A handy disc of improvisations for Michel Doneda's straight saxophones (soprano and sopranino) and Pascal Battus' rotating surfaces.
"Miracle en Pointille" begins with a foghorn with wet cracklings underneath, and evolves over time into a rolling storm of hot tone and supple grind. Amazing how much sound power a couple of acoustic sources can generate. The saxophones here are mostly always recognizable as such, while Battus throws up a constantly shifting foil of gorgeous timbres and ephemeral grind. I hear voices and weird tonal arguments in the interplay between these two hard listening gents.
"Imprononcable" sounds like a chorus of reeds until it all falls apart and we're given a spate of massed sirens, bent and bending. Long sections of held tones which morph into sour bugle-like minutia and then scramble around in the gravel while a bag full of angry bees threatens to open up. Rude plasticity, goose honks and metallic sheen cohabit a seemingly vast space which occasionally narrows to a thin slice of dual whine.
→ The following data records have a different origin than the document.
Calculated properties

NiSi (Pnma), free-standing 1.17 nm thick (010) film, 7 atomic layers, 300 K, current along [100]
functional: DFT (r2SCAN)
remark: not checked against measurements
Sharvin conductance per width GSh/W at a Fermi-level offset of -0.2 eV: 9.39 G₀/nm
Sharvin conductance per width GSh/W at a Fermi-level offset of -0.1 eV: 9.22 G₀/nm
Sharvin conductance per width GSh/W at a Fermi-level offset of +0.1 eV: 9.43 G₀/nm
Sharvin conductance per width GSh/W at a Fermi-level offset of +0.2 eV: 9.13 G₀/nm

molybdenum phosphide (P-6m2), free-standing (10-10) slab, 1.12 nm thick,, asymmetric slab of 8 atomic layers, ordered H adlayer of 9.7 atoms/nm² on the P-terminated top surface, T = 300 K, transport along [1-210]
functional: RPBE on rescaled r2SCAN geometries
remark: not checked against measurements
conductance per unit width in the ballistic limit: 7.26 G₀/nm
specific ballistic conductance Gb/A: 0.498 ×10¹⁵ S/m²
ratio of ballistic conductance per cross-sectional area to that of the bulk: 0.825
fraction of bulk conductivity at the same constant scattering time: 0.580
ballistic conductance relative to the clean film along the same crystal direction: 0.890

molybdenum (Im-3m), free-standing (110) slab, 0.22 nm thick,, 1 monolayer, 300 K, transport along [1-1-1]
functional: RPBE on rescaled r2SCAN geometries
remark: not checked against measurements; the relaxation wasn't fully converged; functionals differ widely on its moments
Sharvin conductance per width GSh/W at a Fermi-level offset of -0.2 eV: 9.95 G₀/nm
Sharvin conductance per width GSh/W at a Fermi-level offset of -0.1 eV: 10.5 G₀/nm
Sharvin conductance per width GSh/W at a Fermi-level offset of +0.1 eV: 10.9 G₀/nm
Sharvin conductance per width GSh/W at a Fermi-level offset of +0.2 eV: 11.1 G₀/nm

trimolybdenum silicide (Pm-3n), free-standing (110) slab, 0.78 nm thick,, 9-atomic-layer slab, Si termination on both surfaces, 300 K, current ∥ [1-10]
functional: PBEsol on rescaled r2SCAN geometries
remark: not checked against measurements
Sharvin conductance per width GSh/W at a Fermi-level offset of -0.2 eV: 4.78 G₀/nm
Sharvin conductance per width GSh/W at a Fermi-level offset of -0.1 eV: 5.75 G₀/nm
Sharvin conductance per width GSh/W at a Fermi-level offset of +0.1 eV: 4.78 G₀/nm
Sharvin conductance per width GSh/W at a Fermi-level offset of +0.2 eV: 5.13 G₀/nm

MoSi2 (I4/mmm), free-standing 0.59 nm thick (101) film, 6 atomic layers, both faces Si-terminated and cut 0.99 Å above the next Mo layer, with 7.4 O atoms/nm² adsorbed in an ordered layer on the top face, 300 K, current along [1-1-1]
functional: PBEsol on rescaled r2SCAN geometries
remark: not checked against measurements
Sharvin conductance per width GSh/W at a Fermi-level offset of -0.2 eV: 3.53 G₀/nm
Sharvin conductance per width GSh/W at a Fermi-level offset of -0.1 eV: 4.70 G₀/nm
Sharvin conductance per width GSh/W at a Fermi-level offset of +0.1 eV: 2.83 G₀/nm
Sharvin conductance per width GSh/W at a Fermi-level offset of +0.2 eV: 2.92 G₀/nm

copper dialuminide (I4/mcm), free-standing (110) slab, 0.99 nm thick,, atomic layers: 9, termination: Al on both faces, as-cut spacing to next Al layer: 1.35 Å, adsorbate: ordered H on top face, coverage: 4.9 atoms/nm², temperature: 300 K, transport direction: [1-1-1]
functional: PBEsol on rescaled r2SCAN geometries
remark: not checked against measurements
conductance per unit width in the ballistic limit: 8.73 G₀/nm
specific ballistic conductance Gb/A: 0.682 ×10¹⁵ S/m²
ratio of ballistic conductance per cross-sectional area to that of the bulk: 0.694
fraction of bulk conductivity at the same constant scattering time: 0.442
ballistic conductance relative to the clean film along the same crystal direction: 0.704

IrAl (Pm-3m), free-standing (111) slab, 0.78 nm thick,, 9-atomic-layer slab, Al termination on both surfaces, 300 K, current ∥ [10-1]
functional: DFT (r2SCAN)
remark: not checked against measurements
Sharvin conductance per width GSh/W at a Fermi-level offset of -0.2 eV: 6.99 G₀/nm
Sharvin conductance per width GSh/W at a Fermi-level offset of -0.1 eV: 6.69 G₀/nm
Sharvin conductance per width GSh/W at a Fermi-level offset of +0.1 eV: 5.96 G₀/nm
Sharvin conductance per width GSh/W at a Fermi-level offset of +0.2 eV: 6.01 G₀/nm

platinum (Fm-3m), free-standing (111) slab, 4.07 nm thick,, conduction along [1-21] at 300 K, 18 atomic planes thick
functional: PBEsol + non-self-consistent spin-orbit coupling
remark: not checked against measurements
conductance per unit width in the ballistic limit: 78.5 G₀/nm
specific ballistic conductance Gb/A: 1.50 ×10¹⁵ S/m²
ratio of ballistic conductance per cross-sectional area to that of the bulk: 0.843
fraction of bulk conductivity at the same constant scattering time: 0.747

"Natte" conjurs for me images of tiny devices protesting their slow death, while Doneda tries to match their plaintive tones and simultaneously play them a requiem. Door creaks and faucets left on. Bird song against sputtering and dry ice squeal. Frog and rainforest humming announce the final piece, "Hermeneutique", before the weather changes and gail force winds wrap around a sad monologue. Wheezing bagpipes? Flatulence and there's that bugler again. Let's try to sing together, shall we?